The life-and-death reality anti-social-media lawsuits are evading
Court cases against social media platforms rely on wildly exaggerated claims of imagined harm but present almost no evidence of real harm.
Psychologist Jonathan Haidt and colleagues, along with several state attorneys general and scores of plaintiffs, post selected excerpts from social-platform internal documents to accuse Snapchat and TikTok (following Facebook/Meta in 2021) of causing “industrial level harms” to teenagers.
The issue is far larger than that. Just as lawsuits and leaks have exposed damning internal documents of Big Tobacco, Big Oil, Big Church, Big Sports, universities, Boy Scouts, school boards, police misconduct investigators, etc., Haidt likewise condemns the “dozens of quotations from internal reports, studies, memos, conversations, and public statements in which Snap [and, earlier, TikTok] executives, employees, and consultants acknowledge and discuss the harms … to many minors who use their platform.”

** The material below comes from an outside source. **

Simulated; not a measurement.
{"material": "amorphous Hf₇₆Y₁₈La₆ oxide", "nominal_atomic_percent": {"Hf": 26.39, "La": 2.08, "O": 65.28, "Y": 6.25}, "how_its_cells_were_made": "The learned potential PET-MAD-S 1.6 cooled 6 melts of about 98 atoms (starting temperature 4300 to 4500 K) at 94 to 300 K/ps, with its pressure corrected to DFT's, to 45% of their starting temperature, and then to 300 K in a few ps. VASP, in r²SCAN+rVV10 without spin, then relaxed each glass's atoms and volume at 0 K. Springs kept the hot anions from pairing. So fast a quench leaves more disorder than a real glass has, and the composition may really crystallise or unmix.", "cell": "Number 5 of 6. One cell's values scatter about the glass's.", "atoms_in_the_cell": {"Hf": 26, "La": 2, "O": 64, "Y": 6}, "structure": {"method": "A learned potential's quench, last relaxed in r²SCAN+rVV10 by our DFT code.", "cubic_cell_side_angstrom": 10.642, "positions_angstrom": {"Hf": [[2.38, 2.16, 7.72], [0.62, 10.03, 7.26], [5.39, 4.67, 2.8], [0.39, 5.18, 6.62], [2.49, 5.3, 1.85], [5.26, 9.46, 0.03], [0.38, 4.39, 9.62], [7.06, 10.11, 2.77], [9.59, 2.3, 6.64], [7.52, 7.01, 0.31], [5.64, 1.64, 8.87], [4.67, 1.58, 5.27], [2.12, 10.26, 10.4], [9.14, 7.67, 7.76], [1.86, 2.99, 4.13], [4.83, 7.91, 3.12], [2.12, 7.32, 9.23], [7.78, 6.77, 4.72], [10.21, 8.7, 1.28], [7.57, 2.83, 4.12], [5.59, 7.43, 7.8], [7.66, 3.15, 0.64], [3.53, 9.17, 6.17], [1.04, 7.59, 4.27], [7.72, 4.69, 7.68], [8.76, 10.45, 9.61]], "La": [[4.72, 4.77, 9.85], [7.19, 10.12, 6.37]], "O": [[7.98, 3.52, 6.06], [3.09, 3.04, 5.86], [3.27, 4.66, 3.72], [6.88, 8.61, 4.16], [6.65, 0.05, 9.5], [3.46, 8.75, 9.93], [3.4, 0.66, 6.69], [6.02, 1.49, 6.84], [1.09, 6.44, 2.66], [5.66, 6.26, 4.12], [5.54, 3.52, 4.66], [1.68, 6.25, 5.63], [6.51, 0.96, 4.1], [9.12, 0.75, 7.79], [7.83, 4.98, 3.72], [4.23, 6.42, 1.91], [1.61, 4.09, 7.8], [1.22, 8.29, 0.2], [10.28, 9.08, 8.73], [6.68, 5.22, 0.94], [4.48, 10.15, 4.66], [9.13, 5.98, 6.42], [9.73, 3.89, 8.0], [7.81, 8.99, 8.29], [2.25, 0.82, 1.3], [8.11, 6.3, 9.04], [5.86, 7.61, 9.84], [8.43, 8.89, 0.21], [5.13, 9.34, 7.44], [1.12, 3.79, 2.34], [5.81, 5.29, 7.4], [0.71, 1.35, 6.43], [7.21, 7.46, 6.53], [6.1, 0.29, 1.33], [4.03, 2.9, 8.55], [0.69, 9.15, 2.91], [9.69, 9.05, 6.15], [1.61, 0.48, 8.69], [0.34, 6.4, 8.4], [3.99, 3.93, 1.35], [6.39, 2.97, 2.34], [8.99, 10.13, 2.57], [1.97, 5.51, 10.49], [6.37, 8.29, 1.66], [9.55, 4.22, 0.36], [0.86, 1.35, 3.49], [9.64, 7.09, 4.05], [4.33, 7.32, 6.18], [8.66, 1.55, 0.09], [7.18, 3.32, 8.96], [8.91, 2.89, 2.52], [5.75, 2.65, 10.62], [9.28, 6.83, 1.31], [8.8, 1.34, 5.05], [10.61, 10.5, 0.27], [4.07, 9.43, 1.85], [1.5, 9.6, 5.32], [1.11, 2.69, 10.05], [3.76, 6.43, 8.55], [0.2, 3.71, 5.22], [3.5, 1.77, 3.56], [2.06, 8.62, 7.61], [4.14, 0.54, 10.06], [3.04, 8.09, 4.0]], "Y": [[4.12, 5.17, 5.79], [4.41, 1.71, 1.41], [10.22, 10.52, 4.34], [2.6, 10.34, 3.24], [9.79, 5.1, 2.58], [0.06, 1.9, 1.25]]}}, "density": {"method": "The volume that VASP's r²SCAN+rVV10 gave after the learned potential's quench.", "known_error": "It was 4% from the measured density (root mean square) in 45 oxide glasses and dense films.", "g_per_cm3": 8.92}, "thermal_conductivity": {"method": "Calculated by the harmonic theory of Allen and Feldman, in r²SCAN+rVV10 without spin, by our plane-wave PAW DFT code. That relaxed the cell's atoms again at its volume, to 0.003 eV/Å, and found its force constants by perturbation theory, at 500 eV and Γ. They were interpolated to 4×4×4 wavevectors, with the long-ranged forces of the Born charges. A mode's diffusivity sums its couplings to the others by the heat flux, and we gave that sum's delta function a Gaussian's standard deviation of 1.1 meV, which is four spacings of the lower half of the modes. The modes have Bose–Einstein statistics, and the structure is frozen at every temperature. Anharmonicity, the long free paths of sound waves, any electrons' heat and a film's interfaces are left out.", "known_error": "It usually reads low, and it failed its check on films. For about 55 bulk oxide glasses at room temperature, it gave a median 0.8 of the measured value, and 0.65 to 1.1 for eight in ten. About a quarter of those were measured as diffusivities, which we multiplied by our own heat capacities. For 19 oxide and nitride films the median was 0.8 too, but that range was 0.5 to 1.6, and it predicted the changes between one laboratory's films no better than assuming none. In–Zn and In–Ga–Zn oxides read 0.45 to 0.75, and no oxide of Hf or Zr could be checked. Other temperatures are nearly unchecked, and the cold values can be much lower still, as Si₃N₄'s was at 100 K.", "cautions": ["Some of these results are doubtful; see the notes after them."], "at_300_k_w_per_m_k": 0.902, "along_x_y_and_z_at_300_k_w_per_m_k": [0.927, 0.94, 0.841], "by_temperature_w_per_m_k": {"100 K": 0.443, "150 K": 0.617, "200 K": 0.746, "250 K": 0.838, "300 K": 0.902, "400 K": 0.982, "500 K": 1.03, "600 K": 1.05}, "notes_on_the_results": {"cautions": ["In this cell, some interpolated modes away from Γ are imaginary, and are left out."]}}, "dielectric_response": {"method": "Perturbation theory in r²SCAN+rVV10 by our DFT code, on a shifted 2×2×2 mesh, with the ions' part from the harmonic modes at Γ. One soft mode can dominate that part in a cell.", "known_error": "These weren't themselves checked against measurements. In 356 oxide cells both constants were a median 2% above those of a method in VASP, whose static constant erred by about 25% against measured oxides. That one was 1.6 to 1.8 times too high for five of nine films with much La or Zr, and only 0.4 to 0.6 of the four highest measured constants, those of Nb₂O₅, SrTa₂O₆, LaLuO₃ and a bismuth borate.", "electronic_dielectric_constant": 4.46, "static_dielectric_constant": 23.3, "mean_born_charges_e": {"Hf": 5.01, "La": 4.22, "O": -2.54, "Y": 3.94}}, "notes_on_the_results": {"remarks": ["1 of the 6 melts showed Bragg peaks at first, and ended amorphous only when cooled again, faster."]}, "run_times": ["r²SCAN+rVV10 relaxation, perturbation theory with a field and Allen–Feldman sums in our DFT code (98 atoms): 909 s on 16 vCPUs (AMD EPYC)."]}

These harms, Haidt continues, include “addictive, compulsive, and problematic use; drugs and guns; child sexual abuse material (CSAM); sextortion; in-person sexual predation and assault; cyberbullying; and knowledge of harm and underage use, and lack of action.”
Sounds bad. Given that TikTok and Snapchat have at least 30 million users under age 18 in the United States over 20 total years of operation, one expects these lawsuits to drop the other shoe: cases and research documenting thousands of real victims compelling evidence shows were injured, raped, killed, and mentally damaged because of Snapchat, TikTok, and social media platforms.
After all, proving real damage is essential to damage suits. Complainants presented solid evidence that at least 16,000 victims were abused by 7,000 Catholic personnel in the U.S. Over 58,000 claimants, with 12,000 victims so far substantiated, were credibly abused by 8,000 Boy Scouts personnel. The single-campus University of Michigan athletics abuse scandal produced more than 1,000 adjudicated victims. The single-entity Team USA abuses have 250 named victims and counting. “Hundreds of police have sexually abused kids,” a Washington Post investigation of police misconduct investigations shows.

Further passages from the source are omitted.